Practitioner Fellowships

Looked After and Accommodated Children: Evaluating the Impact of a National Partnership Agreement in Dundee

DC Richard Grieve Police Scotland, Dundee

Introduction:

In 2015/2016 over 350,000 missing person incidents were reported to Police within the United Kingdom. This equates to a missing person being reported every 90 seconds and upwards of 370 each day (National Crime Agency, 2017)

Within Scotland over 40,000 missing person incidents are reported to Police Scotland each year and Looked After and Accommodated Children make up around 12,000 of these incidents (Police Scotland, 2017).

Looked After and Accommodated Children are amongst the most vulnerable members of society and the 'majority go missing because of abuse, neglect or conflict at home, and many also have serious mental health issues. While missing, 1 in 6 children sleep rough or stay with someone they have just met, and 1 in 8 report being physically harmed' (Missing People, 2016).
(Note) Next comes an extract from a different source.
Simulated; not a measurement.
{"formula": "Mn3N2", "space_group": "I4/mmm", "property": "magnetic ground state among collinear orders", "method": {"name": "r²SCAN", "program": "dft", "known_error": "On metals of V to Ni other than oxides and halides in our tests, it told rightly whether a magnet has a net moment or is an antiferromagnet in 82 of 96, made strong magnets' net moments 14% too large on average, and gave moments to 13 of 22 that have no magnetic order."}, "notes": ["The moments are spins alone, and a site's is that within a sphere whose radius is about 0.4 of its atom's shortest bond.", "A label such as Mn1 counts that element's sites, in the structure's order.", "r²SCAN can give a metal moments that are too large, or that the real one lacks, and can choose the wrong order.", "r²SCAN's large moments on Mn made several metals' volumes over 5% too large in our tests."], "caution": "Some of these results are doubtful; see the notes after them.", "structure": {"cell": {"a": 2.961, "c": 12.063}, "sites": [["Mn", "2a", 0, 0, 0], ["Mn", "4e", 0, 0, 0.3336], ["N", "4e", 0, 0, 0.1603]], "relaxed_in": "r²SCAN", "starting_structure": "a calculated one from the Materials Project"}, "values": {"magnetic_order": "antiferromagnetic", "kind_of_order_is_decided_in_this_method": true, "net_moment_μB_per_formula_unit": 0.0, "site_moments_μB": {"Mn1": [3.11, -3.11], "Mn2": [3.39, -3.39]}, "list_of_orders": [{"order": "the ground state's order (spins opposed in all of the Mn1–Mn2 pairs at 2.85 Å, none of the Mn2–Mn2 pairs at 2.92 Å, all at 2.95 Å, none of the Mn1–Mn2 pairs at 4.07 Å and none of the Mn2–Mn2 pairs at 4.14 Å)", "energy_meV_per_magnetic_atom": -253}, {"order": "spins opposed in half of the Mn1–Mn2 pairs at 2.85 Å, all of the Mn2–Mn2 pairs at 2.92 Å, half at 2.95 Å, all of the Mn1–Mn2 pairs at 4.07 Å and none of the Mn2–Mn2 pairs at 4.14 Å", "energy_meV_per_magnetic_atom": -162}, {"order": "spins opposed in half of the Mn1–Mn2 pairs at 2.85 Å, all of the Mn2–Mn2 pairs at 2.92 Å, half at 2.95 Å, none of the Mn1–Mn2 pairs at 4.07 Å and none of the Mn2–Mn2 pairs at 4.14 Å", "energy_meV_per_magnetic_atom": -149}, {"order": "parallel spins", "energy_meV_per_magnetic_atom": 0}, {"order": "spins opposed in half of the Mn1–Mn2 pairs at 2.85 Å, half of the Mn2–Mn2 pairs at 2.92 Å, half at 2.95 Å, all of the Mn1–Mn2 pairs at 4.07 Å and all of the Mn2–Mn2 pairs at 4.14 Å", "energy_meV_per_magnetic_atom": 23}]}, "measured": ["The measured magnetic order is antiferromagnetic (quoted by Zhang et al., Materials, 2022).", "A real order can be non-collinear, or repeat over a longer distance than any of the few arrangements that are calculated."], "ground_state": {"method": "r²SCAN", "program": "dft", "energy_above_hull_meV_per_atom": 0}, "notes_on_the_results": {"notes": ["By their coarse meshes of k-points, the list's energies can be several meV off.", "Spins are opposed in all of the Mn1–Mn2 pairs at 2.90 Å and in all of the Mn2–Mn2 pairs at 2.91 Å. The spins form alternating (001) layers, 2.0 Å apart. The pairs that N bridges at over 140° are Mn–N–Mn at 4.02 Å (180°) and 4.19 Å (176°), all parallel.", "This is the lowest state found from 11 collinear starts. The list's distances and energies, per Mn, are from rougher runs with fewer k-points, on the structure relaxed from parallel spins. With the two compared states relaxed and with the full k-points, this state lies 263 meV per Mn below parallel spins. The list leaves out further states, from −139 up."]}}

In December 2015, Police Scotland commenced piloting The Looked After Children who go missing from Residential Care in Scotland, National Partnership Agreement across 3 pilot areas.



Aims and Objectives :

The primary aim will be to evaluate the National Partnership Agreement, in its implementation in Dundee local authority against the following framework of competencies. Particular focus will be given to the impact of the implementation of the absent category.



Methodology :

It is envisaged that mixed methods research will be undertaken, whereby qualitative research methodology will be combined with existing data from Dundee City Council and Tayside Division of Police Scotland.



Outputs and Benefits :

A paper will be produced and available through the SIPR website. The findings of the paper will be shared with Police Scotland, Dundee City Council and any other interested local authorities or parties.

It is hoped that the findings will assist in continuing to improve this National Partnership Agreement and provide evidenced good practice.

This research should also contribute to the growing field of academic literature around safe guarding vulnerable children.